The plantation trees are generally spaced three or four meters apart from each other, depending on the species. This close spacing is used to provoke competition for light between the young trees which makes them grow straighter and gives their trunks good form. Straight trunks are essential for producing merchantable timber. When the trees reach a point in their growth where they are invading each other's space and are blocking too much of each other's light (and this competition causes a loss in their growth rate as a result), they are thinned.
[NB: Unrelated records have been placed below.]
Relaxed point defects in Ba2Bi2O5 (P21/c)

Each is one defect in a periodic cell, named by the atoms that it adds and removes. Nearby atoms may have rearranged, and its site needn't be the most stable one. Unless it was free, the lattice is the bulk crystal's, which may come from another functional.

P in place of one O atom (Ba12Bi12O29P, charge -1), loosely relaxed in r2SCAN:
54
Lattice="1.0898 7.5428 -6.0699 8.5045 0 -6.0986 -6.3249 -7.5428 -6.0413" pbc="T T T"
Bi 3.424 -0.954 -13.762
O 4.817 0.593 -13.766
Ba 5.15 3.204 -13.706
Bi 1.428 -4.479 -13.533
Ba -0.337 -0.532 -13.346
O -2.734 -1.954 -12.349
O 4.502 -2.024 -12.293
O 2.212 0.095 -12.221
O -0.204 -5.232 -11.833
O -0.228 1.975 -11.809
O 4.163 3.009 -11.069
Bi 2.842 4.577 -10.851
O 6.992 6.944 -10.859
Bi 2.858 -2.956 -10.685
Ba 4.585 0.537 -10.719
O -0.297 -0.691 -10.563
Ba 6.477 4.41 -10.498
Bi 0.817 -6.498 -10.43
O 4.279 -4.435 -10.418
Ba -2.635 0.544 -10.371
Bi 0.984 0.955 -10.412
Ba -0.929 -3.151 -10.281
O 4.092 5.433 -9.429
O 3.878 -1.753 -9.287
O 1.627 3.452 -9.272
O -3.399 -1.926 -9.246
O 1.574 -3.832 -9.045
O 6.603 1.916 -8.913
O -0.944 -5.696 -8.801
O -0.622 1.604 -8.768
O -3.615 -7.043 -8.274
O 6.369 4.615 -7.869
Bi 2.483 6.463 -7.918
O 3.645 0.676 -7.757
Ba -3.398 -4.502 -7.727
Bi 2.269 -0.873 -7.734
Ba 4.152 3.21 -7.662
O -0.943 4.413 -7.667
Ba 5.991 -0.555 -7.514
Bi 0.295 -4.747 -7.39
O -1.011 -3.121 -7.421
Bi 0.394 2.823 -7.391
Ba -1.337 -0.592 -7.163
P -6.033 -6.88 -6.351
O 3.358 -1.956 -6.308
O 1.078 0.146 -6.068
O -1.253 2.059 -5.826
O 3.099 3.1 -4.77
Ba 3.507 0.535 -4.734
Bi 1.812 4.708 -4.741
Ba -1.931 -3.201 -4.365
O -1.519 -0.608 -4.413
Bi -0.204 1.064 -4.266
O 0.537 3.565 -3.275

P in place of one O atom (Ba12Bi12O29P, charge +1), loosely relaxed in r2SCAN:
54
Lattice="1.0898 7.5428 -6.0699 8.5045 0 -6.0986 -6.3249 -7.5428 -6.0413" pbc="T T T"
Bi 3.261 -1.706 -13.886
Ba 5.27 3.384 -13.68
O 0.21 -3.127 -13.621
Ba -0.177 -0.506 -13.561
P 3.417 0.817 -13.457
Bi 1.448 -4.806 -13.419
O -2.922 -2.031 -12.334
O 2.446 0.207 -12.182
O -0.171 2.119 -11.925
Ba -2.751 0.542 -10.864
O -0.328 -0.603 -10.811
Bi 2.978 -2.929 -10.694
Bi 2.92 4.692 -10.726
O 4.295 3.151 -10.621
Ba -0.753 -3.135 -10.527
Ba 4.674 0.596 -10.502
Bi 0.988 -6.527 -10.354
Bi 0.874 1.054 -10.442
Ba 6.633 4.338 -10.366
O 7.129 6.901 -10.416
O 4.231 -4.532 -10.349
O 4.053 -1.798 -9.285
O -3.629 -1.733 -9.34
O 4.02 5.784 -9.288
O 1.651 3.621 -9.182
O -5.664 -3.784 -9.077
O 1.652 -3.602 -9.07
O -0.657 -5.628 -8.893
O -0.668 1.672 -8.865
O 6.727 1.71 -8.878
Ba -3.12 -4.451 -7.862
O -0.963 -2.92 -7.796
Bi 2.33 -0.883 -7.74
O 3.706 0.682 -7.684
Ba 4.129 3.234 -7.707
Bi 2.351 6.637 -7.744
O -0.842 4.448 -7.603
O -3.676 -6.923 -7.549
Bi 0.424 -4.47 -7.449
Bi 0.431 2.809 -7.443
Ba -1.594 -0.554 -7.34
Ba 6.1 -0.576 -7.301
O -3.805 -2.263 -6.312
O 3.473 -1.903 -6.268
O -6.287 -7.535 -6.059
O 1.097 0.078 -6.129
O 6.158 1.994 -5.9
O -1.232 2.059 -5.849
Ba 3.62 0.559 -4.762
Bi 1.805 4.617 -4.831
O 3.208 3.11 -4.652
O -1.479 -0.643 -4.621
Bi -0.124 0.914 -4.452
Ba -1.936 -3.179 -4.347

P in place of one O atom (Ba12Bi12O29P, charge +3), loosely relaxed in r2SCAN:
54
Lattice="1.0898 7.5428 -6.0699 8.5045 0 -6.0986 -6.3249 -7.5428 -6.0413" pbc="T T T"
O 1.107 -0.862 -15.738
O 2.674 -3.575 -14.874
O 5.134 0.6 -14.122
Bi 2.252 -1.63 -13.978
Ba 5.2 3.287 -13.848
Bi 1.366 -4.831 -13.365
Ba -0.612 -0.444 -13.435
O 0.113 -3.151 -13.215
O 2.188 0.194 -12.206
O 9.5 7.294 -12.03
O -0.095 2.07 -11.927
Ba 4.757 0.639 -11.007
Ba -2.766 0.664 -10.91
Bi 2.972 4.844 -10.813
Bi 2.932 -2.853 -10.742
O 4.251 3.189 -10.679
O -3.136 -4.338 -10.565
O 4.393 -4.318 -10.601
Bi 1.119 0.958 -10.576
Ba 6.627 4.284 -10.639
Ba -0.767 -3.144 -10.474
Bi 1.067 -6.658 -10.376
O -0.357 -0.494 -10.424
O 3.989 -1.592 -9.416
O 3.998 5.948 -9.317
O 1.733 -3.726 -9.246
O -2.957 -1.578 -9.221
O 1.715 4.131 -9.098
O -0.736 -5.684 -8.889
O 6.631 1.944 -8.943
P -3.792 -0.888 -8.113
Ba 4.121 3.254 -7.883
Ba -3.223 -4.288 -7.848
O -1.019 4.436 -7.765
Bi 2.259 6.634 -7.849
Bi 2.53 -0.852 -7.714
Ba 6.102 -0.539 -7.686
O -3.947 -6.759 -7.558
O 3.776 0.752 -7.605
O -0.818 -3.053 -7.457
Bi 0.494 3.009 -7.508
Bi 0.394 -4.728 -7.408
Ba -0.825 -0.512 -7.444
O -3.488 -1.574 -6.743
O 3.355 5.554 -6.361
O 3.686 -1.903 -6.296
O 1.286 0.045 -5.9
O -1.209 2.001 -5.943
O 6.125 1.658 -5.815
Bi 1.799 4.677 -5.022
Ba 3.733 0.688 -4.776
Ba -1.76 -3.054 -4.525
O -1.361 -0.543 -4.433
Bi -0.052 1.063 -4.437

P in place of one O atom (Ba12Bi12O29P, atomic moments summing to 0.6 μB), loosely relaxed in r2SCAN:
54
Lattice="1.0898 7.5428 -6.0699 8.5045 0 -6.0986 -6.3249 -7.5428 -6.0413" pbc="T T T"
Bi 3.423 -0.941 -13.77
O 4.824 0.598 -13.779
O 0.109 -2.977 -13.75
Ba 5.161 3.203 -13.715
Bi 1.369 -4.618 -13.545
Ba -0.315 -0.523 -13.354
O -2.813 -1.894 -12.354
O 4.48 -2.021 -12.295
O 2.204 0.137 -12.253
O -0.226 -5.27 -11.824
O -0.216 1.974 -11.83
O 4.2 3.018 -11.061
Bi 2.874 4.571 -10.847
O 7.01 6.938 -10.812
Bi 2.857 -2.973 -10.718
Ba 4.585 0.534 -10.72
O -0.286 -0.688 -10.58
O 4.29 -4.435 -10.455
Ba 6.495 4.4 -10.467
Bi 0.773 -6.465 -10.353
Ba -2.612 0.558 -10.366
Bi 0.994 0.954 -10.426
Ba -0.926 -3.142 -10.3
O 4.116 5.44 -9.394
O -3.38 -1.922 -9.254
O 3.83 -1.766 -9.296
O 1.667 3.497 -9.262
O 1.564 -3.882 -9.088
O 6.534 1.877 -8.927
O -0.905 -5.703 -8.814
O -0.611 1.622 -8.787
O -3.602 -7.01 -8.286
Bi 2.521 6.473 -8
O 3.607 0.673 -7.77
Ba -3.378 -4.469 -7.703
Bi 2.259 -0.895 -7.734
O -0.936 4.42 -7.668
Ba 4.105 3.192 -7.64
Ba 5.935 -0.587 -7.486
Bi 0.313 -4.728 -7.381
O -1.006 -3.119 -7.442
Bi 0.396 2.831 -7.397
Ba -1.353 -0.601 -7.202
P -6.044 -6.882 -6.327
O 3.39 -1.936 -6.306
O 1.066 0.134 -6.039
O -1.224 2.079 -5.831
O 3.071 3.12 -4.813
Ba 3.517 0.555 -4.747
Bi 1.786 4.721 -4.71
O -1.519 -0.622 -4.462
Ba -1.915 -3.209 -4.363
Bi -0.193 1.01 -4.323
O 0.533 3.636 -3.153

P in place of one O atom (Ba12Bi12O29P, charge +2, atomic moments summing to 0.7 μB), loosely relaxed in r2SCAN:
54
Lattice="1.0898 7.5428 -6.0699 8.5045 0 -6.0986 -6.3249 -7.5428 -6.0413" pbc="T T T"
O 2.736 -3.488 -15.151
Bi 2.317 -1.551 -14.079
O 5.084 0.544 -13.935
Ba 5.203 3.249 -13.801
O 0.137 -3.067 -13.492
Bi 1.397 -4.779 -13.352
Ba -0.597 -0.478 -13.353
O -2.921 -1.884 -12.378
O 2.178 -0.102 -12.055
O -0.015 2.069 -11.955
O -0.128 -5.449 -11.874
Ba 4.818 0.606 -10.859
O 7.003 6.865 -10.875
Ba -2.898 0.614 -10.843
Bi 2.937 4.776 -10.791
Bi 2.955 -2.856 -10.735
Bi 1.122 0.934 -10.563
O 4.196 3.116 -10.648
Bi 0.921 -6.701 -10.478
O -3.135 -4.272 -10.533
Ba 6.533 4.349 -10.495
Ba -0.769 -3.091 -10.437
O -0.441 -0.421 -10.377
O 4.024 -1.646 -9.358
O 4.036 5.866 -9.35
O 1.741 -3.732 -9.223
O -2.953 -1.611 -9.045
O 1.728 4.034 -9.011
O -0.724 -5.806 -8.893
O 6.699 1.857 -8.895
P -3.722 -0.979 -7.86
Bi 2.295 6.669 -7.857
Ba -3.229 -4.295 -7.796
Ba 4.133 3.255 -7.79
O -1.014 4.381 -7.807
O -3.861 -6.754 -7.675
Bi 2.508 -0.857 -7.738
O -0.768 -3.103 -7.586
O 3.804 0.713 -7.558
Bi 0.436 -4.763 -7.479
Ba 6.113 -0.586 -7.529
Ba -0.792 -0.515 -7.372
Bi 0.495 2.983 -7.442
O -3.231 -1.602 -6.522
O 3.502 -2.052 -6.332
O 8.467 0.194 -6.249
O 1.282 0.046 -5.904
O -1.254 2.011 -5.877
Bi 1.752 4.686 -4.95
Ba 3.635 0.674 -4.73
O -4.091 -4.351 -4.51
Ba -1.746 -3.068 -4.467
O -1.288 -0.57 -4.392
Bi -0.071 1.098 -4.379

A thinning consists of removing a certain percentage of the trees of a certain stand (one of the blocks of the plantation). This opens it up and decreases competition between them, therefore maintaining optimal growth rates while also maintaining sufficient competition to produce good form. The thinning is also a tool for culling out the trees that have poor form or growth, injuries, or are unhealthy. Most stands are thinned several times during their life. The first thinning is the heaviest one (generally 40 percent ‑ 50 percent of the stand) and takes place early on, when the trees are still fairly young. This thinning usually does not produce an income since the trees are too small to be sawed into lumber or used as posts. Later thinnings are lighter and occur as needed, whenever the trees of the stands begin to compete too much with each other and their growth begins to suffer. These later thinnings, being of trees of greater size, do produce income for the corporation.
Some tree species also need pruning in order to produce high quality wood. Forks in the trunk and excess branches of these species need to be removed so that the tree has good form and the wood does not contain dead knots, something that significantly lowers the value of lumber. This is usually done within the first six years of the trees’ life.
When a stand reaches the end of its rotation, it is time for the final harvest of the remaining trees. By this time there are 200 to 300 mature trees left per hectare. All of these trees are harvested, hauled to an on‑site (on plantation land) sawmill and made into lumber which is later sold. (It is, at this time, projected that an on‑site sawmill(s) will be used. If a more efficient option should appear it will be utilized.)
In all of the thinning and harvesting operations care is taken to minimize environmental impact. No heavy machinery is used in order to prevent damage to the trees and land. Trees are felled with care and hauled away by oxen. Oxen can extract an impressive amount of logs from a plantation in a day with very little disturbance to the land.